# [REQUIRED ACTION]
A single number is wanted: how many lines of the records below contain the word "maximum".

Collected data
{"formula": "Cl6Na3Ti", "sg": "P2_1/c, #14", "xc": "r²SCAN+U", "vibrational contribution to the free energy at 50 K [meV atom⁻¹]": 28, "vibrational contribution to the free energy at 100 K [meV atom⁻¹]": 23, "vibrational contribution to the free energy at 200 K [meV atom⁻¹]": 1, "vibrational contribution to the free energy at 298 K [meV atom⁻¹]": -31, "vibrational contribution to the free energy at 600 K [meV atom⁻¹]": -175, "vibrational contribution to the free energy at 1000 K [meV atom⁻¹]": -425}
{"formula": "CrBO3", "sg": "R-3c", "xc": "r²SCAN+U", "vibrational contribution to the free energy at 50 K [meV atom⁻¹]": 107, "vibrational contribution to the free energy at 100 K [meV atom⁻¹]": 107, "vibrational contribution to the free energy at 200 K [meV atom⁻¹]": 104, "vibrational contribution to the free energy at 298 K [meV atom⁻¹]": 95, "vibrational contribution to the free energy at 600 K [meV atom⁻¹]": 40, "vibrational contribution to the free energy at 1000 K [meV atom⁻¹]": -82}
{"formula": "Ce2N6PaSr3", "sg": "C2/m, #12", "xc": "r²SCAN", "vibrational contribution to the free energy at 50 K [meV atom⁻¹]": 42, "vibrational contribution to the free energy at 100 K [meV atom⁻¹]": 39, "vibrational contribution to the free energy at 200 K [meV atom⁻¹]": 25, "vibrational contribution to the free energy at 298 K [meV atom⁻¹]": 1, "vibrational contribution to the free energy at 600 K [meV atom⁻¹]": -114, "vibrational contribution to the free energy at 1000 K [meV atom⁻¹]": -324}
{"formula": "B4Mn", "sg": "Pnnm, #58", "xc": "r²SCAN", "vibrational contribution to the free energy at 50 K [meV atom⁻¹]": 108, "vibrational contribution to the free energy at 100 K [meV atom⁻¹]": 108, "vibrational contribution to the free energy at 200 K [meV atom⁻¹]": 105, "vibrational contribution to the free energy at 298 K [meV atom⁻¹]": 99, "vibrational contribution to the free energy at 600 K [meV atom⁻¹]": 53, "vibrational contribution to the free energy at 1000 K [meV atom⁻¹]": -58}
{"formula": "Ag2FeGaO4", "sg": "P-3m1, #164", "xc": "r²SCAN+U", "vibrational contribution to the free energy at 50 K [meV atom⁻¹]": 58, "vibrational contribution to the free energy at 100 K [meV atom⁻¹]": 56, "vibrational contribution to the free energy at 200 K [meV atom⁻¹]": 45, "vibrational contribution to the free energy at 298 K [meV atom⁻¹]": 25, "vibrational contribution to the free energy at 600 K [meV atom⁻¹]": -72, "vibrational contribution to the free energy at 1000 K [meV atom⁻¹]": -256}
{"formula": "F2O2Sr2", "sg": "C2/m, #12", "xc": "r²SCAN", "vibrational contribution to the free energy at 50 K [meV atom⁻¹]": 47, "vibrational contribution to the free energy at 100 K [meV atom⁻¹]": 44, "vibrational contribution to the free energy at 200 K [meV atom⁻¹]": 31, "vibrational contribution to the free energy at 298 K [meV atom⁻¹]": 9, "vibrational contribution to the free energy at 600 K [meV atom⁻¹]": -101, "vibrational contribution to the free energy at 1000 K [meV atom⁻¹]": -304}
{"formula": "CuLaS3Sr", "sg": "Pnma, #62", "xc": "r²SCAN", "vibrational contribution to the free energy at 50 K [meV atom⁻¹]": 31, "vibrational contribution to the free energy at 100 K [meV atom⁻¹]": 27, "vibrational contribution to the free energy at 200 K [meV atom⁻¹]": 8, "vibrational contribution to the free energy at 298 K [meV atom⁻¹]": -22, "vibrational contribution to the free energy at 600 K [meV atom⁻¹]": -157, "vibrational contribution to the free energy at 1000 K [meV atom⁻¹]": -395}
{"formula": "La2S5Th", "sg": "Pnma, #62", "xc": "r²SCAN", "vibrational contribution to the free energy at 50 K [meV atom⁻¹]": 32, "vibrational contribution to the free energy at 100 K [meV atom⁻¹]": 28, "vibrational contribution to the free energy at 200 K [meV atom⁻¹]": 10, "vibrational contribution to the free energy at 298 K [meV atom⁻¹]": -19, "vibrational contribution to the free energy at 600 K [meV atom⁻¹]": -152, "vibrational contribution to the free energy at 1000 K [meV atom⁻¹]": -386}
{"formula": "F13Sb4Tl", "sg": "I-4, #82", "xc": "r²SCAN", "vibrational contribution to the free energy at 50 K [meV atom⁻¹]": 41, "vibrational contribution to the free energy at 100 K [meV atom⁻¹]": 36, "vibrational contribution to the free energy at 200 K [meV atom⁻¹]": 16, "vibrational contribution to the free energy at 298 K [meV atom⁻¹]": -13, "vibrational contribution to the free energy at 600 K [meV atom⁻¹]": -144, "vibrational contribution to the free energy at 1000 K [meV atom⁻¹]": -375}
{"formula": "SrGa2B2O7", "sg": "Cmcm", "xc": "r²SCAN", "vibrational contribution to the free energy at 50 K [meV atom⁻¹]": 93, "vibrational contribution to the free energy at 100 K [meV atom⁻¹]": 91, "vibrational contribution to the free energy at 200 K [meV atom⁻¹]": 83, "vibrational contribution to the free energy at 298 K [meV atom⁻¹]": 68, "vibrational contribution to the free energy at 600 K [meV atom⁻¹]": -9, "vibrational contribution to the free energy at 1000 K [meV atom⁻¹]": -162}
{"formula": "O15SrV10", "sg": "Cmce, #64", "xc": "r²SCAN+U", "vibrational contribution to the free energy at 50 K [meV atom⁻¹]": 69, "vibrational contribution to the free energy at 100 K [meV atom⁻¹]": 68, "vibrational contribution to the free energy at 200 K [meV atom⁻¹]": 61, "vibrational contribution to the free energy at 298 K [meV atom⁻¹]": 47, "vibrational contribution to the free energy at 600 K [meV atom⁻¹]": -31, "vibrational contribution to the free energy at 1000 K [meV atom⁻¹]": -190}
{"formula": "Ba2As2O5", "sg": "P21/c", "xc": "r²SCAN", "vibrational contribution to the free energy at 50 K [meV atom⁻¹]": 50, "vibrational contribution to the free energy at 100 K [meV atom⁻¹]": 47, "vibrational contribution to the free energy at 200 K [meV atom⁻¹]": 31, "vibrational contribution to the free energy at 298 K [meV atom⁻¹]": 6, "vibrational contribution to the free energy at 600 K [meV atom⁻¹]": -110, "vibrational contribution to the free energy at 1000 K [meV atom⁻¹]": -319}
{"formula": "Ba2S3Y", "sg": "C2/m, #12", "xc": "r²SCAN+rVV10", "vibrational contribution to the free energy at 50 K [meV atom⁻¹]": 29, "vibrational contribution to the free energy at 100 K [meV atom⁻¹]": 25, "vibrational contribution to the free energy at 200 K [meV atom⁻¹]": 5, "vibrational contribution to the free energy at 298 K [meV atom⁻¹]": -27, "vibrational contribution to the free energy at 600 K [meV atom⁻¹]": -165, "vibrational contribution to the free energy at 1000 K [meV atom⁻¹]": -409}
{"formula": "AlIrO6Sc", "sg": "P-31c, #163", "xc": "r²SCAN", "vibrational contribution to the free energy at 50 K [meV atom⁻¹]": 77, "vibrational contribution to the free energy at 100 K [meV atom⁻¹]": 76, "vibrational contribution to the free energy at 200 K [meV atom⁻¹]": 70, "vibrational contribution to the free energy at 298 K [meV atom⁻¹]": 57, "vibrational contribution to the free energy at 600 K [meV atom⁻¹]": -15, "vibrational contribution to the free energy at 1000 K [meV atom⁻¹]": -165}
{"formula": "InGaS3", "sg": "P61", "xc": "r²SCAN", "vibrational contribution to the free energy at 50 K [meV atom⁻¹]": 39, "vibrational contribution to the free energy at 100 K [meV atom⁻¹]": 35, "vibrational contribution to the free energy at 200 K [meV atom⁻¹]": 18, "vibrational contribution to the free energy at 298 K [meV atom⁻¹]": -9, "vibrational contribution to the free energy at 600 K [meV atom⁻¹]": -132, "vibrational contribution to the free energy at 1000 K [meV atom⁻¹]": -355}
{"formula": "AuBi2GdO6", "sg": "P2/m, #10", "xc": "r²SCAN", "vibrational contribution to the free energy at 50 K [meV atom⁻¹]": 52, "vibrational contribution to the free energy at 100 K [meV atom⁻¹]": 49, "vibrational contribution to the free energy at 200 K [meV atom⁻¹]": 35, "vibrational contribution to the free energy at 298 K [meV atom⁻¹]": 12, "vibrational contribution to the free energy at 600 K [meV atom⁻¹]": -95, "vibrational contribution to the free energy at 1000 K [meV atom⁻¹]": -295}
{"formula": "Na2O6Si2Zn", "sg": "Fdd2, #43", "xc": "r²SCAN", "vibrational contribution to the free energy at 50 K [meV atom⁻¹]": 80, "vibrational contribution to the free energy at 100 K [meV atom⁻¹]": 79, "vibrational contribution to the free energy at 200 K [meV atom⁻¹]": 70, "vibrational contribution to the free energy at 298 K [meV atom⁻¹]": 54, "vibrational contribution to the free energy at 600 K [meV atom⁻¹]": -27, "vibrational contribution to the free energy at 1000 K [meV atom⁻¹]": -188}
{"formula": "TiMo2AlC2", "sg": "P63/mmc", "xc": "r²SCAN", "vibrational contribution to the free energy at 50 K [meV atom⁻¹]": 68, "vibrational contribution to the free energy at 100 K [meV atom⁻¹]": 67, "vibrational contribution to the free energy at 200 K [meV atom⁻¹]": 60, "vibrational contribution to the free energy at 298 K [meV atom⁻¹]": 44, "vibrational contribution to the free energy at 600 K [meV atom⁻¹]": -37, "vibrational contribution to the free energy at 1000 K [meV atom⁻¹]": -201}
{"formula": "WC-type NNb", "xc": "r²SCAN", "vibrational contribution to the free energy at 50 K [meV atom⁻¹]": 75, "vibrational contribution to the free energy at 100 K [meV atom⁻¹]": 74, "vibrational contribution to the free energy at 200 K [meV atom⁻¹]": 69, "vibrational contribution to the free energy at 298 K [meV atom⁻¹]": 58, "vibrational contribution to the free energy at 600 K [meV atom⁻¹]": -11, "vibrational contribution to the free energy at 1000 K [meV atom⁻¹]": -158}
{"formula": "F4NaTi", "sg": "Pbcn, #60", "xc": "r²SCAN+U", "vibrational contribution to the free energy at 50 K [meV atom⁻¹]": 51, "vibrational contribution to the free energy at 100 K [meV atom⁻¹]": 48, "vibrational contribution to the free energy at 200 K [meV atom⁻¹]": 36, "vibrational contribution to the free energy at 298 K [meV atom⁻¹]": 15, "vibrational contribution to the free energy at 600 K [meV atom⁻¹]": -89, "vibrational contribution to the free energy at 1000 K [meV atom⁻¹]": -285}
{"formula": "Ca2MgO6Sb", "sg": "P2_1/c, #14", "xc": "r²SCAN", "vibrational contribution to the free energy at 50 K [meV atom⁻¹]": 59, "vibrational contribution to the free energy at 100 K [meV atom⁻¹]": 57, "vibrational contribution to the free energy at 200 K [meV atom⁻¹]": 48, "vibrational contribution to the free energy at 298 K [meV atom⁻¹]": 30, "vibrational contribution to the free energy at 600 K [meV atom⁻¹]": -61, "vibrational contribution to the free energy at 1000 K [meV atom⁻¹]": -239}
{"formula": "C4H6CuO6", "sg": "P21/c", "xc": "r²SCAN+rVV10", "vibrational contribution to the free energy at 50 K [meV atom⁻¹]": 185, "vibrational contribution to the free energy at 100 K [meV atom⁻¹]": 184, "vibrational contribution to the free energy at 200 K [meV atom⁻¹]": 178, "vibrational contribution to the free energy at 298 K [meV atom⁻¹]": 168, "vibrational contribution to the free energy at 600 K [meV atom⁻¹]": 115, "vibrational contribution to the free energy at 1000 K [meV atom⁻¹]": 6}
{"formula": "FeBr3", "sg": "R-3", "xc": "r²SCAN+U+rVV10", "vibrational contribution to the free energy at 50 K [meV atom⁻¹]": 23, "vibrational contribution to the free energy at 100 K [meV atom⁻¹]": 17, "vibrational contribution to the free energy at 200 K [meV atom⁻¹]": -9, "vibrational contribution to the free energy at 298 K [meV atom⁻¹]": -46, "vibrational contribution to the free energy at 600 K [meV atom⁻¹]": -202, "vibrational contribution to the free energy at 1000 K [meV atom⁻¹]": -470}
{"formula": "AlBiIrO6", "sg": "P-31c, #163", "xc": "r²SCAN", "vibrational contribution to the free energy at 50 K [meV atom⁻¹]": 69, "vibrational contribution to the free energy at 100 K [meV atom⁻¹]": 67, "vibrational contribution to the free energy at 200 K [meV atom⁻¹]": 58, "vibrational contribution to the free energy at 298 K [meV atom⁻¹]": 41, "vibrational contribution to the free energy at 600 K [meV atom⁻¹]": -44, "vibrational contribution to the free energy at 1000 K [meV atom⁻¹]": -213}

First-principles data

With DFT (PBEsol), we obtain for Al2Ca2MgTl4 [#2] a N(E) within ~0.4 eV of EF of 0.423 states/eV per atom.
With RPA@r2SCAN, we obtain for vanadium hemicarbide [#164] a formation energy of -0.5 eV per atom. When V2C (phase not stated) is measured, the formation enthalpy is -147.5 kJ/mol (298 K).
With DFT (PBEsol), we obtain for copper(I) ferrite [#194] (spins parallel) a length of lattice vector a of 2.780 angstrom, a c lattice constant of 11.54 angstrom, a crystal density of 6.508 g/cm³ and a ⟨dNN⟩ of 1.864 angstrom. In experiments on CuFeO2 (delafossite, R-3m), the density is 5.41 g/cm³ (natural mineral).
Calculations on dipalladium silicide [#194] (at 15 GPa) with r2SCAN meta-GGA yield an atomic volume of 13 Å³/atom. In the lab, Pd2Si (P-62m) at ambient pressure shows a volume of 13.94 Å³/atom (diffraction).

MnF3 [C2/c], temperature: 300 by Boltzmann equation in r²SCAN+U => κL,max/κL,min at 300 K from the r²SCAN+U phonon BTE 1.77, mean relative phonon linewidth at 300 K (BTE, r2SCAN+U) 3.0 %, relative contribution of phonon coherences to the lattice thermal conductivity at 300 K (BTE, r2SCAN+U) 9 %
crystal  space group  system  theory  remark  result
tetragonal Sr5CaZn4  #123  (101) surface, 11.3-Å-thick slab  DFT-HSE06  doubtful: it includes the strain energy of another functional's geometry  specific surface energy 0.62 J m⁻²
FrCsMn2Br6  P-6m2  -  LDA+U  not the ground state  K0 21 GPa
monoclinic WOBr2I2  #12  Se dopant on a Br site, 1 out of 10  rVV10  -  DOS within ~0.4 eV of EF 0.372 states/eV per atom
tetragonal Hf5Te4  #87  -  DFT-PBEsol  -  formation enthalpy -0.71 eV per atom
rhombohedral RuCuZn2  #166  -  SevenNet-l3i5 (machine-learned potential)  -  G_VRH 37.93 GPa; aggregate Young's modulus Y (VRH) 105.0 GPa; elastic stiffness coefficient c11 227.3 GPa; elastic stiffness coefficient c12 148.4 GPa; elastic stiffness coefficient c13 93.94 GPa; elastic stiffness coefficient c33 229.3 GPa
tetragonal La4Y4BiSb3  #107  -  SevenNet-l3i5 (machine-learned potential)  -  K0 58 GPa
Al2PAs  P3m1  -  TPSSh  -  theoretical maximum bandgap in the neighbourhood of the Fermi energy 2.343 eV; theoretical E_gap (HOMO-LUMO) 2.343 eV
tetragonal TaPt6Al  #123  -  DFT-r2SCAN  -  cell parameter a 3.940 angstrom; c 7.841 angstrom
tetragonal Fe4Pt5Ni  #123  -  DFT-r2SCAN  without LO-TO splitting  ω_max(Γ) 259 cm-1
orthorhombic Ti2Rh5Si  #55  neutral vacant Ti site, pure-element reservoirs, 32-atom supercell  OFR2  doubtful: it includes the strain energy of another functional's geometry  energy of formation 3.91 eV
TiPd  P4/mmm  (110) surface, 3.9 Å film  DFT-HSE06  -  DOS within ~0.2 eV of EF 0.920 states/eV per atom
high-pressure clinoenstatite (MgSiO3)  -  Ga dopant on a Mg site (site 1 of 2), 1 out of 12  r2SCAN-L  -  net spin magnetic moment per cell 1 μ_B; maximum site-projected spin moment 0.467 μ_B
orthorhombic Sc2O2ClBr  #25  two-dimensional crystal, 1-layer  r2SCAN+D3(BJ)-ATM  doubtful  E_vac − E_VBM 7.73 eV
rhombohedral AuSb  #166  (11-20) surface, 8.2-Å-thick slab  DFT-HSE06  -  DOS within ~0.2 eV of EF 0.271 states/eV per atom
Nb3MoRu2  Cmmm  -  PET-OMat-S (machine-learned potential)  -  average volume per atom 16.3 Å³/atom
cubic Pd3In  #221  (311) surface, 3.6-Å-thick slab  vdW-DF-C09  -  DOS within ~0.2 eV of EF 0.852 states/eV per atom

# [ANSWER SECTION]
2